Buying a car from the owner can benefit you and the owner. Cars bought from an owner are typically cheaper than a car bought from a dealership, but they come with no warranty or guarantee. No matter where you purchase a car you should be prepared to do your research and negotiate what you consider a fair price. Car buying, especially from an owner, can prove stressful, so take your time and do not allow a seller to pressure you into a purchase.
Locate a car you are interested in purchasing. The local newspaper and penny ads have advertisements for vehicles being sold by their owners. Websites such as autotrader allow you to not only search by vehicle type, but you can also search for vehicles that are being sold by their owners.
Visually inspect and test drive the car. The test drive allows you to get a feel for how the car drives and whether there are obvious mechanical issues such as squealing brakes. Taking the car to a mechanic while you test drive it will allow you to have it inspected for any problems before you complete the purchase. Speak with the seller about taking the vehicle to the mechanic. The seller should not have a problem with this but may ask that you make an appointment with the mechanic that works best for both of you. You should look at the physical condition of the vehicle. You will not want to purchase a vehicle with rust, major body damage or signs of general abuse to the vehicle. The mechanic will inform you of any repairs the vehicle needs and approximately the cost of the repairs. If you feel you can afford the repairs, you may consider purchasing the car.
Make an offer on the vehicle. Take into account any issues that your mechanic discovered during the inspection. If the mechanic informed you of major repairs, deduct the price of the repairs from the asked cost unless the seller has priced the vehicle for the amount it would be worth without the repairs minus those costs. Having cash on hand may convince the owner to accept a lower price than what they originally wanted. The cost of the vehicle should be less than your state's book value especially if you are looking to acquire a loan for the purchase.

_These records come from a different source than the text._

First-principles data

Compound & Space group & Method & Density of states within about 0.4 eV of the Fermi energy [states/eV per atom] & Spin polarisation in the vicinity of the Fermi level [%] & Maximum spin magnetic moment on a single atom [Bohr magnetons] \\
\hline
Mn$_{2}$SnNi$_{9}$ & P-3m1 & DFT-r2SCAN & 0.617 & -30.69 & 3.656 \\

DFT results

Q: What does SCAN give for HfB₂ (P6/mmm) (on the lattice of TiB2)?
A: The calculated E_gap is 0.00 eV.
In the lab, unstrained HfB2 (phase not stated) shows a band gap of 0 eV (metallic, no gap).

Q: What does B3LYP give for KTcSe₄ (I4₁/a) (remark: doubtful)?
A: The calculated E_gap is 0.87 eV.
| formula | space group | system | functional | remark | result |
|---|---|---|---|---|---|
| monoclinic hafnium oxide | P2$_{1}$/c, No. 14 | Sc-Ca pair (ScHf–CaHf) | HSE06 | the host may rearrange around Ca_Hf–Sc_Hf(-1); the host may rearrange around Ca_Hf(0) | binding energy (positive if they attract) (Ca_Hf(0) + Sc_Hf(-1) → Ca_Hf–Sc_Hf(-1)) 0.47 eV |
| silicon | - | Fe-C pair (Fe$_\text{i}$–C$_\text{Si}$) | HSE06 | - | binding energy (positive if they attract) (C_Si(0) + Fe_i(+1) → C_Si–Fe_i(+1)) -0.03 eV; binding energy (positive if they attract) (C_Si(0) + Fe_i(0) → C_Si–Fe_i(0)) -0.13 eV |
| monoclinic zirconia | P2$_{1}$/c, No. 14 | Sr-C pair (SrZr–CO) | HSE06 | C_O–Sr_Zr(+4) is lower with its parts further apart; the host may rearrange around C_O–Sr_Zr(+4); C_O–Sr_Zr(+4) may not be converged | binding energy (positive if they attract) (Fermi level at mid-gap) 2.50 eV |
| diamond-cubic Ge | Fd-3m | N on Ge's site next to P on Ge's site | r2SCAN | - | binding energy (positive if they attract) (N_Ge(-1) + P_Ge(+1) → N_Ge–P_Ge(0)) 1.08 eV |
| gallium nitride | - | F-Ca pair (F$_\text{i}$–Ca$_\text{Ga}$) | HSE06 | Ca_Ga–F_i can rearrange into a lower defect; F_i can rearrange into a lower defect | binding energy (positive if they attract) (Fermi level at mid-gap) 0.26 eV; binding energy (positive if they attract) (Fermi level at the conduction band's bottom) 0.26 eV |
| beta-Ga2O3 | C2/m | Zr on Ga's site next to interstitial H | HSE06 | - | binding energy (positive if they attract) (Fermi level at the host's own trapped hole's level) -0.42 eV; binding energy (positive if they attract) (Fermi level at mid-gap) -0.42 eV; binding energy (positive if they attract) (Fermi level at the conduction band's bottom) 0.34 eV; binding energy (positive if they attract) (between neutral defects) 0.34 eV |
| 2H-tungsten disulfide | - | Ta-C pair (TaW–CS) | r2SCAN | - | binding energy (positive if they attract) (C_S(0) + Ta_W(-1) → C_S–Ta_W(-1)) -0.21 eV; binding energy (positive if they attract) (C_S(-1) + Ta_W(-1) → C_S–Ta_W(-2)) -0.77 eV |
| 4H-silicon carbide | P6$_{3}$mc, No. 186 | N-N pair (NC–NC) | HSE06 | N_C–N_C(+1) may not be converged | binding energy (positive if they attract) (N_C(+1) + N_C(+1) + e⁻ → N_C–N_C(+1)) -0.11 eV |
| diamond (carbon) | - | vacancy-P pair (VC–PC) | HSE06 | - | binding energy (positive if they attract) (P_C(+1) + v_C(0) → P_C–v_C(+1)) 3.77 eV; binding energy (positive if they attract) (P_C(+1) + v_C(-1) → P_C–v_C(0)) 5.79 eV; binding energy (positive if they attract) (P_C(+1) + v_C(-2) → P_C–v_C(-1)) 9.61 eV |
| bixbyite indium oxide | - | O-O pair (O$_\text{i}$–O$_\text{i}$) | PBE0 | - | binding energy (positive if they attract) (O_i(+1) + O_i(+1) → O_i–O_i(+2)) -0.06 eV; binding energy (positive if they attract) (O_i(0) + O_i(+1) → O_i–O_i(+1)) 0.27 eV; binding energy (positive if they attract) (O_i(0) + O_i(0) → O_i–O_i(0)) 0.20 eV; binding energy (positive if they attract) (O_i(-2) + O_i(0) → O_i–O_i(-2)) 0.33 eV |
| corundum (alumina) | - | vacancy-Ge pair (VO–GeAl) | PBE0 | Ge_Al–v_O(-3) can rearrange into a lower defect; Ge_Al–v_O can rearrange into a lower defect; some electrons of Ge_Al(-3) may be the host's own | binding energy (positive if they attract) (Ge_Al(-3) + v_O(0) → Ge_Al–v_O(-3)) 3.35 eV |
| quartz (silica) | P3$_{2}$21, No. 154 | Ge-Ge pair (GeSi–GeSi) | PBE0 | - | binding energy (positive if they attract) (Ge_Si(0) + Ge_Si(0) → Ge_Si–Ge_Si(0)) 0.01 eV |
| rhombohedral lanthanum aluminate | R-3c, No. 167 | N-F pair (NO–FO) | PBE0 | the host may rearrange around F_O–N_O(+2) | binding energy (positive if they attract) (F_O(+1) + N_O(+1) → F_O–N_O(+2)) 0.07 eV |
| gallium arsenide | - | Li-Ga pair (Li$_\text{i}$–Ga$_\text{As}$) | r2SCAN | - | binding energy (positive if they attract) (Ga_As(0) + Li_i(+1) → Ga_As–Li_i(+1)) 0.28 eV; binding energy (positive if they attract) (Ga_As(-1) + Li_i(+1) → Ga_As–Li_i(0)) 0.55 eV; binding energy (positive if they attract) (Ga_As(-2) + Li_i(+1) → Ga_As–Li_i(-1)) 0.85 eV |
| zinc oxide | - | F-Cu pair (FO–CuZn) | HSE06 | - | binding energy (positive if they attract) (Fermi level at the valence band's top) 0.14 eV; binding energy (positive if they attract) (Fermi level at mid-gap) 0.34 eV; binding energy (positive if they attract) (Fermi level at the conduction band's bottom) 0.76 eV; binding energy (positive if they attract) (between neutral defects) 0.76 eV |
| ordered Hf$_{0.5}$Zr$_{0.5}$O$_{2}$ | Pc, No. 7 | O-Si pair (O$_\text{i}$–Si$_\text{Hf}$), long-range-ordered alloy | HSE06 | the host may rearrange around O_i(+2) | binding energy (positive if they attract) (Fermi level at the host's own trapped hole's level) 0.85 eV |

Simulation summary

ωB97X-D3(BJ) predicts that gaseous MnOBr⁺ (sextet, rearranged, cation of: bromooxomanganese) has a q_Hirshfeld(Mn) of 0.98 e, a q_Hirshfeld(O) of -0.25 e, a q_Hirshfeld(Br) of 0.27 e, a Hirshfeld spin density on Mn of 4.67, a Hirshfeld spin density on O of 0.18 and a Hirshfeld spin density on Br of 0.14.
r2SCAN meta-GGA predicts that a free-standing 1.21 nm thick (110) film of Rh (space group Fm-3m) (9 atomic layers, 300 K, current along [1-10]) (remark: not checked against measurements; magnetic here, unlike the bulk, perhaps spuriously; functionals differ widely on its moments) has a ballistic conductance normalised to width of 26.1 G₀/nm, a ballistic conductance per unit area of 1.67 ×10¹⁵ S/m², a ballistic G/A as a fraction of the bulk value of 0.721, a σ/σ_bulk in the constant relaxation time approximation with τ = τ_bulk of 0.595 and a G↑/(G↑ + G↓) in the ballistic limit (↑ = majority spin) of 57 %.
G₀W₀@r2SCAN + r2SCAN relaxation energies gives arsenic in an interstitial position (As_i) in trigonal yttrium oxide fluoride (remark: a lower state may be missing; the guest may have taken a host atom's site; an unsure finite-size correction; the host's gap may be too narrow; not converged with the cell's size; not checked against measurements) an E(+5/+3) - E_VBM of 1.56 eV and an E(+3/+1) - E_VBM of 3.88 eV.
r2SCAN+rVV10 predicts that La-doped wurtzite Al0.75Sc0.25N with La on 8.33% of cation sites (film orientation (0001), 0% biaxial strain, Al32Sc12La4N48 simulation cell, one quasi-random structure) has an ECN of N of 3.6 and an average bond length of N of 1.951 Å.
r2SCAN-D4//PBE0-D3(BJ) gives the gas-phase reaction Ir(EtCp)(CO)2 + NH3 → Ir(NH2)(CO)2 + EtCpH (remark: not checked against measurements; the saddle lies below the separated products; the barrier from the reactants' complex may be much higher) a one-step activation enthalpy at 298 K relative to the separated reactants of 89.9 kJ/mol.
scalar-relativistic r2SCAN predicts that a free pair of neutral yttrium and rhodium atoms (lowest-energy electronic solution found) has an ε_HOMO(R = 1.3 Å) of -3.35 eV, an ε_HOMO(R = 1.4 Å) of -3.39 eV, an ε_HOMO(R = 1.5 Å) of -3.48 eV, an ε_HOMO(R = 1.6 Å) of -3.60 eV, an ε_HOMO(R = 1.8 Å) of -3.84 eV and an ε_HOMO(R = 2 Å) of -4.07 eV.
RPBE//rev-vdW-DF2 predicts that the reaction MoCp2* → Mo(Cp)* + (Cp)* on Mo(321) (remark: this method puts whole depositions too far uphill) has a reaction energy with each species adsorbed separately of -0.66 eV.
DFT-LDA gives Be-doped wurtzite ZnO with Be on 8.33% of cation sites ((0001) film, -3% epitaxial strain, one Zn44Be4O48 SQS supercell, single-domain state) (remark: not checked against measurements) a piezoelectric constant e33 of 0.96 C/m², a piezoelectric constant e31 of -0.88 C/m², a piezoelectric constant e15 of -0.65 C/m² and a clamped-film piezoelectric coefficient e31,f of -1.30 C/m².
r2SCAN+rVV10 gives one Cr atom on free-standing pristine monolayer GaSe (at its deepest site) a distance from the sheet's mid-plane of 0.00 Å, an electrons lost by Cr according to Bader charge analysis of 0.64 e, a Hirshfeld spin population of Cr, N↑ − N↓ of 3.42 Bohr magnetons, a total magnetisation of 4 Bohr magnetons, a nearest-neighbour Cr–Ga distance of 2.43 Å and a nearest-neighbour Cr–Se distance of 2.55 Å.
ωB97M-V//ωB97X-D3(BJ) predicts that the gas-phase dissociative ionization e⁻ + CuF(vtms) → CuF + SiMe3(vinyl)⁺ + 2 e⁻ (vtms: vinyltrimethylsilane) (remark: not checked against measurements) has an Eth (thermochemical, 0 K) of 10.99 eV.
r2SCAN+rVV10 predicts that P42/nmc Hf0.5Zr0.5O2 containing 3.12% uncompensated V_O per O site (unstressed, disorder represented by a single Hf16Zr16O62 quasirandom cell) (remark: not checked against measurements) has a mean electronic dielectric constant of 5.36.
r2SCAN+rVV10 gives a free-standing HfO2 slab (parent phase: non-polar orthorhombic Pbcn, orientation: (011), cation layers: 8) (indices in the a, b, c = 4.9, 5.7, 5.2 Å setting, adsorbate-free) (remark: not checked against measurements) an average bond length of 2-fold coordinated surface O of 1.97 Å, a mean Bader charge qB of μ_2-O at the surface of -1.25 e, an average bond length of 3-fold coordinated surface O of 2.06 Å and a mean Bader charge qB of μ_3-O at the surface of -1.31 e.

Pay the owner and acquire a signed title from the owner. The owner must sign over the title so you can put the vehicle in your name and have it registered. The title must also have the new buyer information completed by the seller. Do not provide any money to the seller until the title has been signed. Any seller that is trying to sell a car legally will have no problem signing the title and giving it to you at the point of sale.
Check the title against the vehicle identification number. The title will have the VIN printed on the front. The VIN is located on the top of the dash and can be read through the windshield of the vehicle. The VIN is a 17 digit number. The title must also have the seller's name and not the name of someone else. Ask for a receipt or written bill of sale to show proof of the purchase.
Never wait for the clear title as people trying to sell stolen vehicles often try to con buyers into thinking the title will be available after the transaction has been made.